* Exercise: Below are entries. Copy exactly the lines running from the line that holds "A: The energy relative to the unstrained cell is 0.197" to the line that holds "Q: What does rev-vdW-DF2", with both ends included.

————

Rb3Lu(PO4)2 (space group P-3m1) | DFT (r2SCAN) | volume per atom 15.9 Å3/atom
CdI2-type zirconium(IV) selenide | r²SCAN+rVV10 | volume per atom 25.6 Å3/atom
triclinic Fe8NiRh (space group P1) | DFT (r2SCAN) | magnetic moment per atom 2.41 μB per atom
CuAl2-type iron hemiboride | DFT (PBE) | formation energy from the elements -0.31 eV/atom [lab value: formation enthalpy -71.13 kJ/mol, or -0.2457 eV/atom (298 K)]
monoclinic BiTaO3Se (space group P21/m) | a Pourbaix diagram (r²SCAN, with tabulated energies of ions and oxides) | maximum percentage of non-O, non-H atoms lost to dissolution or gas evolution at pH 1 from −0.7 to 0.7 V 33 % | volume of oxygen-bearing solid products relative to the original volume at the maximum Pourbaix decomposition energy (pH 1, −0.7 to 0.7 V) 0.0 | max. ΔG_pbx (pH 1, −0.7 to 0.7 V) 0.51 eV/atom
triclinic Nb2I6Cl (space group P-1) | r²SCAN+D4 | volume per atom 34.2 Å3/atom
monoclinic Rb2CrVCl6 (space group C2/m) | r²SCAN+U+rVV10 (remark: the magnetic order is undecided) | maximum local magnetic moment 3.41 μ_B | spontaneous magnetization 0.00 T | lowest energy among non-FM spin configurations, referenced to FM -80 meV per magnetic atom
Ta3Ir4Pd (space group P4/mmm) | DFT (r2SCAN) | density 19.12 g cm⁻³ | energy above the convex hull of competing phases 61 meV atom⁻¹ | cohesive energy of the solid 7.65 eV/atom | N(EF) 0.54 per eV per atom
tetragonal NaBaPO4 (space group I-4) | DFT (PBE) | volume per atom 16.1 Å3/atom
(PCl3)(P4O9) (space group Cm) | r²SCAN+D4 | density 2.13 g cm⁻³ | energy above the convex hull of competing phases 54 meV atom⁻¹
orthorhombic RbKPd (space group Pnma) | DFT (PBE) | density 3.26 g cm⁻³ | energy above the convex hull of competing phases 76 meV atom⁻¹ | cohesive energy of the solid 1.71 eV/atom
K2NaInF6 (space group Fm-3m) | DFT (r2SCAN) | density 3.52 g cm⁻³ | energy above the convex hull of competing phases 10 meV atom⁻¹ | cohesive energy of the solid 4.04 eV/atom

Ta5VW2 (space group I4/mmm, no. 139) by DFT-r2SCAN → log moment slope with log volume 3.61, hydrostatic bulk modulus 210 GPa
Bi2NiF8 (space group C2/m) by r²SCAN+U+rVV10 → log moment slope with log volume 0.01, hydrostatic bulk modulus 37.3 GPa
CoAgAl2 (space group P4/mmm, no. 123) by DFT-r2SCAN → log moment slope with log volume 1.02, hydrostatic bulk modulus 132 GPa
FeRh5In4 (space group P4/mmm, no. 123) by DFT-r2SCAN → log moment slope with log volume 0.44, hydrostatic bulk modulus 177 GPa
Calculated properties

Q: What does PBE give for CsCl-type AuCs (+1% uniaxial strain along [110])?
A: The energy relative to the unstrained cell is 0.197 meV/atom and the uniaxial stress, positive in tension is 0.149 GPa.

Task: estimate the PW91 result for a nanosheet of GaS (-1.6% uniaxial strain along a shortest lattice vector).
Answer: energy relative to the unstrained cell 1.891 meV/atom and uniaxial stress, positive in tension -1.240 N/m

Q: What does rev-vdW-DF2 give for ordered Sn$_{0.5}$Ge$_{0.5}$O (space group P4/nmm, #129) (+1.5% biaxial strain in the (001) plane)?
A: The energy relative to the unstrained cell is 3.850 meV/atom and the mean in-plane stress, positive in tension is 2.702 GPa.

Q: What does PET-OMAD-S (machine-learned potential) give for orthorhombic PtSi (space group Pnma, #62) (-1.6% uniaxial strain along [001])?
A: The energy relative to the unstrained cell is 2.350 meV/atom and the uniaxial stress, positive in tension is -3.212 GPa.

Q: What does MACE-MPA-0 (machine-learned potential) give for Ta3Sn (space group Pm-3n) (+2.4% biaxial strain in the (001) plane)?
A: The energy relative to the unstrained cell is 20.26 meV/atom and the mean in-plane stress, positive in tension is 7.036 GPa.

Q: What does CHGNet 0.3.0 (machine-learned potential) give for Si$_4$TiV (space group P2/c, #13) (-1% uniaxial strain along [100])?
A: The energy relative to the unstrained cell is 0.247 meV/atom and the uniaxial stress, positive in tension is -0.625 GPa.

Q: What does PBEsol give for Pb$_2$SSe$_2$Sn (space group Immm, #71) (-1.5% uniaxial strain along [100])?
A: The energy relative to the unstrained cell is 1.176 meV/atom and the uniaxial stress, positive in tension is -0.902 GPa.

Q: What does PBEsol give for cubic AlLaO$_3$ (+2% biaxial strain in the (111) plane)?
A: The energy relative to the unstrained cell is 12.06 meV/atom and the mean in-plane stress, positive in tension is 8.688 GPa.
[LAK on r2SCAN geometries] amorphous In-Ga-Zn-O (In:Ga:Zn = 4:1:1), O atom (bonded to 3 In and 1 Ga; 2.94 Å from the defect) at an O vacancy holding two H (charge +2; as one H on metal and a hydroxyl; the missing O was bonded to 2 In, 1 Ga and 1 Zn; nearest metals In at 1.6 Å, Ga at 2.4 Å, In at 2.5 Å, Zn at 2.8 Å and In at 3.7 Å) (remark: such values missed their lab check; a learned potential made the glass): quadrupole coupling C_Q of ¹⁷O = 3.40 MHz
[HSE06] diamond cubic Si (Fd-3m), Mn_i, charge +2, spin 5/2, about Td symmetry, nucleus: Si with 4 Si at 2.35 to 2.36 Å, 5.96 Å from the atom with the most spin, mean of 12 alike (remark: the isotropic part lacks core polarization): isotropic ²⁹Si hyperfine coupling a = -0.39 MHz, axial ²⁹Si hyperfine coupling b (A∥ = a + 2b) = -0.17 MHz
[B2GP-PLYP-D3(BJ)//ωB97X-D3(BJ)] gas-phase reaction e + AlH3(NH3) → AlH2(NH3) + H⁺ + 2e (remark: not checked against measurements): thermochemical threshold energy at 0 K = 17.25 eV
[LAK on r2SCAN geometries] amorphous Ga-Zn oxide (Ga:Zn = 2:1), Zn atom (neighbours O at 1.93, 1.95, 2.08 and 2.10 Å; H at 1.79 Å; nearest metal Zn at 2.94 Å; 1.79 Å from the defect) at interstitial H (charge 0; as H on metal; nearest metals Zn at 1.8 Å, Zn at 1.9 Å, Zn at 2.8 Å, Zn at 3.1 Å and Ga at 3.3 Å) (remark: a learned potential made the glass; the isotropic part lacks core polarization; this form is never the stable one in HSE06): isotropic ⁶⁷Zn hyperfine coupling = -48.2 MHz, principal ⁶⁷Zn hyperfine value (smallest in size) = -30.8 MHz, principal ⁶⁷Zn hyperfine value (middle in size) = -51.3 MHz, principal ⁶⁷Zn hyperfine value (largest in size) = -62.7 MHz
Computed values

crystal  space group  theory  minimum Al–neighbor distance d_min [Å]
Al3S4  No. 12  r2SCAN  2.334
Mg2Al  P21/m  r2SCAN  2.754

DFT results

DFT-r2SCAN run on Fe2GeSe5 in C2, monoclinic finished: ρ = 4.70 g/cm³, crystal binding energy relative to isolated atoms = 3.53 eV/atom
DFT-PBE run on Al2KS2I3 in P-1, triclinic, no spin finished: ρ = 2.27 g/cm³, crystal binding energy relative to isolated atoms = 3.28 eV/atom
DFT-r2SCAN run on CoNiGe in P63/mmc, no spin finished: ρ = 9.31 g/cm³, crystal binding energy relative to isolated atoms = 4.46 eV/atom, DOS(E_F) = 0.908 per eV per atom
DFT-r2SCAN run on LaLiCs2Sb2 in Ibam, orthorhombic finished: ρ = 4.23 g/cm³, crystal binding energy relative to isolated atoms = 2.87 eV/atom
DFT-r2SCAN run on EuSr3N2Cl2 in Cm, monoclinic finished: ρ = 4.73 g/cm³, E_compound − E_competing phases = 9 meV per atom, crystal binding energy relative to isolated atoms = 4.17 eV/atom
DFT-r2SCAN run on SrCa2Zr2O7 in Cmc21 finished: ρ = 4.60 g/cm³, E_compound − E_competing phases = 26 meV per atom, crystal binding energy relative to isolated atoms = 6.61 eV/atom
rev-vdW-DF2 run on CaThSe3 in R-3 finished: ρ = 5.45 g/cm³, E_compound − E_competing phases = 120 meV per atom
r2SCAN+rVV10 run on Si2O3(OH)2·3H2O in P1, triclinic finished: ρ = 1.65 g/cm³, E_compound − E_competing phases = 34 meV per atom, crystal binding energy relative to isolated atoms = 4.54 eV/atom
DFT-PBE run on Rb2MnTe2 in Ibam finished: ρ = 3.97 g/cm³, E_compound − E_competing phases = -33 meV per atom, crystal binding energy relative to isolated atoms = 2.84 eV/atom
DFT-r2SCAN run on Fe3Ti2O8 in C2/m finished: ρ = 4.51 g/cm³, E_compound − E_competing phases = 94 meV per atom, crystal binding energy relative to isolated atoms = 5.87 eV/atom
r2SCAN+rVV10 run on RuMg2H6 in Fm-3m, cubic finished: ρ = 3.62 g/cm³, E_compound − E_competing phases = -103 meV per atom, crystal binding energy relative to isolated atoms = 3.11 eV/atom
DFT-r2SCAN run on La2PtGe6 in Cm finished: ρ = 7.49 g/cm³, E_compound − E_competing phases = 69 meV per atom, crystal binding energy relative to isolated atoms = 4.72 eV/atom, DOS(E_F) = 0.25 per eV per atom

1. AgNaP₂O₆ (C2/c): r2SCAN effective electron mass at 15° to the a* axis 0.49 m0, electron effective mass me* along the b direction 0.55 m0, electron effective mass along a direction 15° from [001] 0.61 m0
2. Ba3DyRu2O9 (P63/mmc): r2SCAN principal component of the electric field gradient at the ruthenium site -9.58 ×10²¹ V/m², asymmetry parameter η of the Ru EFG tensor 0.00, Ru NQCC (absolute value) 107 MHz, highest pure quadrupole resonance frequency of ruthenium 32.0 MHz
3. Ba₂Tl₂S₃ (C2/m): r²SCAN+rVV10 formation energy -1.50 eV per atom
4. SmNi2B2 (C2/c): r2SCAN avg. Bader charge (Sm) 1.60 e, avg. Bader charge (Ni) -0.27 e, avg. Bader charge (B) -0.53 e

Within r²SCAN+rVV10, monoclinic MoV2TiO10 (space group P21) is found to have a compression modulus of 43 GPa.
Na10TaGaP6 (space group P21) was studied in DFT-r2SCAN, where its cell volume per atom equals 21.7 Å^3/atom.
Within DFT-r2SCAN, the (100) surface plane of orthorhombic Cu2BaP4 (space group Fddd) is found to have a workfunction of 4.10 eV.
Within DFT-r2SCAN, the (110) surface plane of beta-NaFeO2-type cadmium germanium nitride (remark: may be polar) is found to have a surface energy of 1.67 J/m².
Within DFT-HSE06, pyrochlore samarium zirconate (remark: 4f levels left out) is found to have a theoretical Eg^dir of 4.88 eV and a theoretical band-gap energy (incl. SOC) of 4.82 eV.
Within DFT-r2SCAN, the (001) surface plane of tetragonal Ni3YGe3 (space group P4/nmm) is found to have an Ead (intact H2O, r2SCAN) of -0.14 eV.
Within r²SCAN+rVV10, CuIrTe2 (space group R-3m) is found to have an energy cost of exfoliation per unit area (ΔE_exf) of 32.5 meV/Å^2 and an exfoliation energy excluding the vdW contribution of 8.9 meV/Å^2.
Within r²SCAN+rVV10, hexagonal Ti12CsB6O6N6 (space group P-62m) is found to have a formation energy of -2.10 eV atom⁻¹.
tetragonal Zn3Hg3Se4S2 (space group P-421m) was studied in DD-r²SCANH with spin-orbit coupling, where its bandgap difference (lowest direct − fundamental, DD-r2SCANH) equals 0.00 eV.
rhombohedral NiCuO2 (space group R-3m) was studied in DFT-r2SCAN, where its compression modulus equals 171 GPa.
Within DFT-r2SCAN, the (102) surface of YCuOTe (space group P4/nmm) is found to have an IP of 3.74 eV.
Within DFT-r2SCAN, tetragonal MoWB2 (space group I41md) is found to have a formation energy of -0.46 eV atom⁻¹.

————

* Exercise solution:
A: The energy relative to the unstrained cell is 0.197 meV/atom and the uniaxial stress, positive in tension is 0.149 GPa.

Task: estimate the PW91 result for a nanosheet of GaS (-1.6% uniaxial strain along a shortest lattice vector).
Answer: energy relative to the unstrained cell 1.891 meV/atom and uniaxial stress, positive in tension -1.240 N/m

Q: What does rev-vdW-DF2 give for ordered Sn$_{0.5}$Ge$_{0.5}$O (space group P4/nmm, #129) (+1.5% biaxial strain in the (001) plane)?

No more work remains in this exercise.